Raising the Roof of Faith - Placing God First


Week 6: November 7-13

Mark 12:28-34
28 One of the scribes came near and heard them disputing with one another, and seeing that he answered them well, he asked him, ‘Which commandment is the first of all?’ 29Jesus answered, ‘The first is, “Hear, O Israel: the Lord our God, the Lord is one; 30you shall love the Lord your God with all your heart, and with all your soul, and with all your mind, and with all your strength.” 31The second is this, “You shall love your neighbour as yourself.” There is no other commandment greater than these.’ 32Then the scribe said to him, ‘You are right, Teacher; you have truly said that “he is one, and besides him there is no other”; 33and “to love him with all the heart, and with all the understanding, and with all the strength”, and “to love one’s neighbour as oneself”,—this is much more important than all whole burnt-offerings and sacrifices.’ 34When Jesus saw that he answered wisely, he said to him, ‘You are not far from the kingdom of God.’ After that no one dared to ask him any question.

Commentary
We so easily get caught up in our legalisms. By the time of Jesus, the 10 Commandments which were the foundation of the Hebrew covenant with Yahweh, their God, had become a legal code of 600+ laws that had to be observed for one to be righteous. We see Jesus routinely getting in arguments with the Pharisee’s over these things. Working (gathering grain) on the Sabbath, healing on the Sabbath, eating with the wrong sorts of people (treasonous tax collectors and the dissolute), etc. By the letter of the law, Jesus was breaking the religious code and traditions of his people. Except that he wasn’t. The code was not fundamentally about do’s and don’ts...but about our heart towards the world. And this is what Jesus drives at in the story above. The point of the Commandments was this: love God entirely, and love your neighbor as yourself. Love God. Love neighbor. How did it get so complicated?

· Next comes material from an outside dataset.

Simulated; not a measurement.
{"formula": "K2Pb(OH)6", "space_group": "R-3", "property": "large polarons", "method": {"name": "r²SCAN, by Fröhlich's model and Feynman's solution of it, from the band masses, the Born charges and the vibrations at Γ", "program": "dft", "known_error": "In our tests on six simple semiconductors and halides, the electrons' coupling lay within 20% of the value that follows from measurements in five (listed by Devreese, arXiv:cond-mat/0004497) and was half of it in CuCl (whose measured phonon we took from memory), and holes, edges of d or f bands and compounds of Pb, Bi or Po weren't tested."}, "notes": ["Spin–orbit coupling is left out. Where an edge is made of the levels of Pb, other than s levels, it can change that carrier's mass severalfold, and the other values change with the mass.", "Masses are in electron masses, at the polar phonons' energy from each band edge, and α is the Fröhlich coupling. The model leaves out short-range forces, which can trap a carrier whatever its α.", "The remaining notes are on the crystal's structure and ground state.", "The gap in r²SCAN is typically 20 to 30% too narrow, by our tests."], "caution": "Some of these results are doubtful; see the notes after them.", "structure": {"cell": {"a": 6.641, "c": 12.839}, "sites": [["K", "6c", 0, 0, 0.2875], ["Pb", "3a", 0, 0, 0], ["O", "18f", 0.0293, 0.4472, 0.762], ["H", "18f", 0.0018, 0.449, 0.1953]], "relaxed_in": "r²SCAN", "starting_structure": "a calculated one from the Materials Project"}, "values": {"electron_frohlich_coupling": 2.73, "electron_polaron_binding_meV": 126, "electron_polaron_mass_m_e": 0.87, "hole_frohlich_coupling": 8.25, "hole_polaron_binding_meV": null, "hole_polaron_mass_m_e": null, "mean_longitudinal_polar_phonon_meV": 44}, "ground_state": {"method": "r²SCAN", "program": "dft", "energy_above_hull_meV_per_atom": 0, "magnetic_order": "none"}, "notes_on_the_results": {"notes": ["ε∞ is 2.91 and ε₀ is 7.26, and 1/ε∞ − 1/ε₀, as a mean over directions, is 0.206. The longitudinal polar modes that screen most lie between 14 and 106 meV. One mean stands for them only roughly.", "Electrons, at Γ: the conductivity mass is 0.50, and α uses ⟨√m⟩² = 0.50. Summed over the polar modes, α is 2.73, and with a mean phonon of 44 meV the length √(ħ/2mω) is 13.1 Å. The polaron is bound by 126 meV, and its mass is 0.87.", "Holes, at Γ: the conductivity mass is 3.8, and α uses ⟨√m⟩² = 4.5, over 2 bands. Summed over the polar modes, α is 8.25, and with a mean phonon of 44 meV the length √(ħ/2mω) is 4.4 Å. The polaron is bound by 448 meV, and its mass is 230. The bands' mixing, which is left out, would make the polaron heavier. By direction and band, the masses run from about 1.4 to 21 or more, so one mass stands for them only roughly. The polaron's binding and mass count as no value, since so strongly coupled a carrier may well trap itself and hop, which a large polaron's model doesn't describe."]}, "run_times": {"this_property": ["r²SCAN DFPT Γ-point phonons, permittivity and Born charges with their ground state (15 atoms, 80 k-points, further k-points of its own for the field's response): 22 s on 16 vCPUs (AMD EPYC).", "r²SCAN single point with band energies (15 atoms, 4×4×4 k-mesh, bands at 77 k-points): 12 s on 4 vCPUs (AMD EPYC).", "Together these used 6.7 vCPU-minutes."]}}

Well...we like to measure things, we human beings. And so we start making the law even more specific so that we can measure whether we are really loving God or loving our neighbors, until we get so mired in our legalisms we can’t see our way to their original intent.

It’s all predicated on the idea that you and I aren’t intelligent enough to discern whether we are really loving God, loving neighbor or not. So we get specific, and lose it all altogether.

But just so we’re clear, Jesus wasn’t a legalist, and he didn’t want us to check our brains at the door. The law (or parts of Scripture) may say a thing, but anything that ever gets asserted as law (and a must do) must be weighed, not against itself or where it was found (such as the Bible itself), but against the Law of Love...and God’s demonstration of it given to us in the cross and resurrection. These in the end are the only valid measures.

Questions for Discussion
1. What are some modern examples of legalism in the church? Are these things helpful to our human community of Christ, or a hindrance? Do they help us love God more deeply, and our neighbors more authentically, or are these rules simply legalisms that make us feel good about ourselves?
2. How do you know when you are loving God? What does it look like for you as an individual? What does it look like for us as a Church?
3. How do you know when you are loving your neighbor? What does it look like for you as an individual? What does loving neighbor look like for us as a Church?